Compliance Management, Threat Management, Privacy, Threat Management

Uniting pro-ISIS hacking groups still unsophisticated, but sharpening skills, report says

While pro-ISIS hackers don't yet have the chops to launch attacks against protected targets like government installations, as the disparate groups join forces behind a super-hacker team, the United Cyber Caliphate, they're sharpening their skills and showing a willingness to coordinate and amp up cyberattacks, a new report revealed.

New hacking collectives emerging toward the end of 2014 proved to be “more interested in cyber than attacks on the ground,” Laith Alkhouri, director of research and analysis for the Middle East and North Africa and a co-founder at Flashpoint, told SCMagazine.com, noting that they clearly were trying to “advance their skills” and expand their reach via social media and, in an effort to mask their operations, through private communities. “If you look at the zeitgeist of pro-ISIS hackers, before the summer of 2014 there were no pro-ISIS groups.”

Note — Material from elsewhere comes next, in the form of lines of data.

Relaxed surfaces of CaNi2 (Fd-3m)

Miller indices refer to the conventional cell with roughly a = 7.2 Å. A slab's termination, or an adsorbate's site, needn't be the most stable one. Unless it was free, the lattice is the bulk crystal's, which may come from another functional.

A (111) slab (12 Ca and 24 Ni atoms, net moment 7.8 μB), relaxed in r2SCAN:
36
Lattice="5.0345 0 0 0 8.7199 0 0 0 27.3518" pbc="T T F"
Ni 1.259 0.729 7.836
Ca 3.776 2.254 7.789
Ca 1.259 6.476 7.889
Ni 1.259 2.267 9.536
Ni 2.52 4.382 9.605
Ni 5.032 4.382 9.605
Ni 3.776 6.515 9.631
Ni 2.558 8.669 9.56
Ni 4.994 8.669 9.56
Ca 3.776 2.177 11.037
Ca 1.259 6.542 11.096
Ni 1.259 3.641 11.62
Ni 3.776 7.986 11.645
Ca 1.259 0.732 12.12
Ca 3.776 5.082 12.15
Ni 3.776 0.727 13.676
Ni 0.001 2.9 13.654
Ni 2.517 2.9 13.654
Ni 1.259 5.087 13.676
Ni 0.001 7.273 13.698
Ni 2.517 7.273 13.698
Ca 1.259 0.721 15.232
Ca 3.776 5.092 15.202
Ni 3.776 2.188 15.706
Ni 1.259 6.532 15.731
Ca 1.259 3.631 16.256
Ca 3.776 7.996 16.315
Ni 3.776 3.658 17.721
Ni 2.52 5.791 17.746
Ni 5.032 5.791 17.746
Ni 2.558 1.504 17.792
Ni 4.994 1.504 17.792
Ni 1.259 7.906 17.816
Ni 1.259 0.724 19.516
Ca 1.259 3.697 19.463
Ca 3.776 7.919 19.563

A (111) slab (6 Ca and 12 Ni atoms, net moment 3.7 μB), relaxed in r2SCAN with the first 8 atoms held:
18
Lattice="5.0345 0 0 -2.5172 4.36 0 0 0 26.838" pbc="T T F"
Ca 1.259 2.18 11.107
Ni -1.259 3.633 11.621
Ca 3.776 0.727 12.134
Ni 1.259 0.727 13.676
Ni 0 2.907 13.676
Ni 2.517 2.907 13.676
Ca 3.776 0.727 15.217
Ni 1.259 2.18 15.731
Ni 3.776 0.727 7.839
Ca 1.259 2.18 7.762
Ni -1.259 2.218 9.584
Ni -2.484 4.341 9.584
Ni -0.033 4.341 9.584
Ca -1.259 3.633 16.261
Ni 0.004 1.456 17.758
Ni 2.513 1.456 17.758
Ni 1.259 3.629 17.758
Ca -1.259 3.633 19.42

A (100) slab (12 Ca and 24 Ni atoms, net moment 6.3 μB), relaxed in r2SCAN:
36
Lattice="5.0345 0 0 0 10.0689 0 0 0 25.6997" pbc="T T F"
Ni 1.205 1.252 7.789
Ni 3.83 1.252 7.789
Ca 2.517 3.806 8.014
Ca 2.517 8.775 8.014
Ni 0 2.647 9.303
Ni 0 9.93 9.31
Ni 0 5.083 9.444
Ni 0 7.513 9.452
Ca 2.517 1.252 10.145
Ca 2.517 6.298 10.196
Ni 1.302 3.792 11.023
Ni 3.733 3.792 11.023
Ni 1.297 8.794 11.058
Ni 3.737 8.794 11.058
Ca 0 1.244 11.931
Ca 0 6.307 12.025
Ni 2.517 0 12.85
Ni 2.517 2.519 12.817
Ni 2.517 5.034 12.85
Ni 2.517 7.55 12.882
Ca 0 3.762 13.675
Ca 0 8.825 13.769
Ni 1.297 1.274 14.642
Ni 3.737 1.274 14.642
Ni 1.302 6.277 14.676
Ni 3.733 6.277 14.676
Ca 2.517 3.771 15.503
Ca 2.517 8.817 15.555
Ni 0 2.556 16.248
Ni 0 4.986 16.256
Ni 0 0.139 16.39
Ni 0 7.421 16.397
Ca 2.517 1.294 17.686
Ca 2.517 6.263 17.685
Ni 1.205 8.817 17.911
Ni 3.83 8.817 17.911

A (311) slab (20 Ca and 40 Ni atoms, net moment 11.3 μB), relaxed in r2SCAN:
60
Lattice="8.7199 0 0 2.9066 9.6402 0 0 0 25.7535" pbc="T T F"
Ni 3.568 5.487 7.859
Ca 8.252 6.663 7.933
Ca 6.707 1.988 7.965
Ca 3.411 2.745 8.344
Ca 5.01 7.837 8.372
Ni 5.72 4.85 8.718
Ni 8.647 0.052 8.831
Ni 9.333 2.442 8.84
Ni 1.456 4.772 8.775
Ni 2.233 7.255 8.773
Ni 7.447 9.587 8.761
Ni 7.908 4.208 9.597
Ni 9.456 8.965 9.669
Ca 2.211 0.646 10.468
Ca 3.673 5.46 10.494
Ni 5.084 1.156 10.694
Ni 5.765 3.469 10.667
Ni 6.535 5.976 10.659
Ni 7.25 8.27 10.692
Ni 1.487 3.484 10.795
Ni 2.957 8.322 10.793
Ca 7.935 1.557 11.018
Ca 9.42 6.355 10.974
Ni 3.629 2.842 11.781
Ni 5.099 7.671 11.766
Ca 7.969 4.177 12.588
Ca 9.432 8.98 12.609
Ni 1.448 2.185 12.875
Ni 5.802 2.198 12.883
Ni 2.18 4.601 12.877
Ni 2.912 7.017 12.879
Ni 7.278 7.004 12.87
Ni 3.633 9.421 12.877
Ca 3.648 0.222 13.144
Ca 5.111 5.025 13.165
Ni 7.98 1.531 13.988
Ni 9.451 6.36 13.972
Ca 5.145 7.645 14.735
Ca 3.66 2.847 14.78
Ni 1.403 0.88 14.96
Ni 2.873 5.718 14.958
Ni 5.83 0.932 15.062
Ni 6.545 3.226 15.094
Ni 7.315 5.733 15.086
Ni 7.996 8.046 15.059
Ca 9.406 3.742 15.26
Ca 10.869 8.556 15.286
Ni 3.624 0.237 16.085
Ni 5.172 4.994 16.156
Ni 3.747 6.76 16.913
Ni 4.433 9.15 16.923
Ni 2.127 1.947 16.981
Ni 2.904 4.43 16.979
Ni 7.36 4.352 17.035
Ni 8.54 9.255 16.992
Ca 8.069 1.365 17.381
Ca 9.669 6.457 17.41
Ca 4.828 2.539 17.82
Ca 6.373 7.214 17.789
Ni 9.512 3.715 17.894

“Hacking for ISIS: The Emergent Cyber Threat Landscape” released Thursday by Flashpoint, a company that gleans tactical, operational, and strategic intelligence from the dark web, indicated that, even united, pro-ISIS hackers remain under-funded and disorganized and still not connected to ISIS officially.

“Their skills aren't advanced enough to hit major targets,” said Alkhouri. “Their groups are not affiliated with ISIS but they always put ISIS or the Islamic State in announcements [taking] responsibility for attacks.”

Also, “they're dedicated,” Alkhouri said, which makes their activities of concern and indicates the likelihood that they could eventually grow more sophisticated, especially since they've joined forces to create a united front, something Flashpoint researchers didn't expect to see.

Following in the footsteps of ISIS Cyber Caliphate leader Junaid Hussain, killed last summer in a U.S. military drone air strike near Raqqa in Syria, the collectives have focused their efforts on mastering social media for communication and recruitment – and to gather the information they “use as a target list that then brag about,” said Alkhouri, explaining that some of the groups' claims – such as they pilfered data from the State Department – weren't backed by any proof and are used to “inflate their notoriety.”

Alkhouri pointed to the pro-ISIS hackers' publication of kill lists as an example of that tactic and evidence of Hussain's legacy.

“They also believe in physical attacks,” said Alkhouri. The self-described ISIS sympathizers who carried out the attack in Garland, Texas, last May, received encouragement from Hussain before they opened fire at a prophet Mohammed cartoon contest. The hackers put out “death threats with the implicit possibility they might be carried out.”

The Islamic State group Cyber Caliphate hacked more than 54,000 Twitter accounts and leaked credentials Nov. 8 in retaliation for the drone strike that killed Hussain.

While Alkhouri expected in the short term, the hacktivist collectives will continue to go after low-hanging fruit, particularly small businesses that are using aging software and are vulnerable, he said they will continue to up there game, sharpening their skills and expanding their reach.

“They're dipping into an entirely different pool of people not attracted to violence but interested in technology,” Allison Nixon, director of security research at Flashpoint, told SCMagazine.com Wednesday. “It's a new channel of recruitment for ISIS leaders.”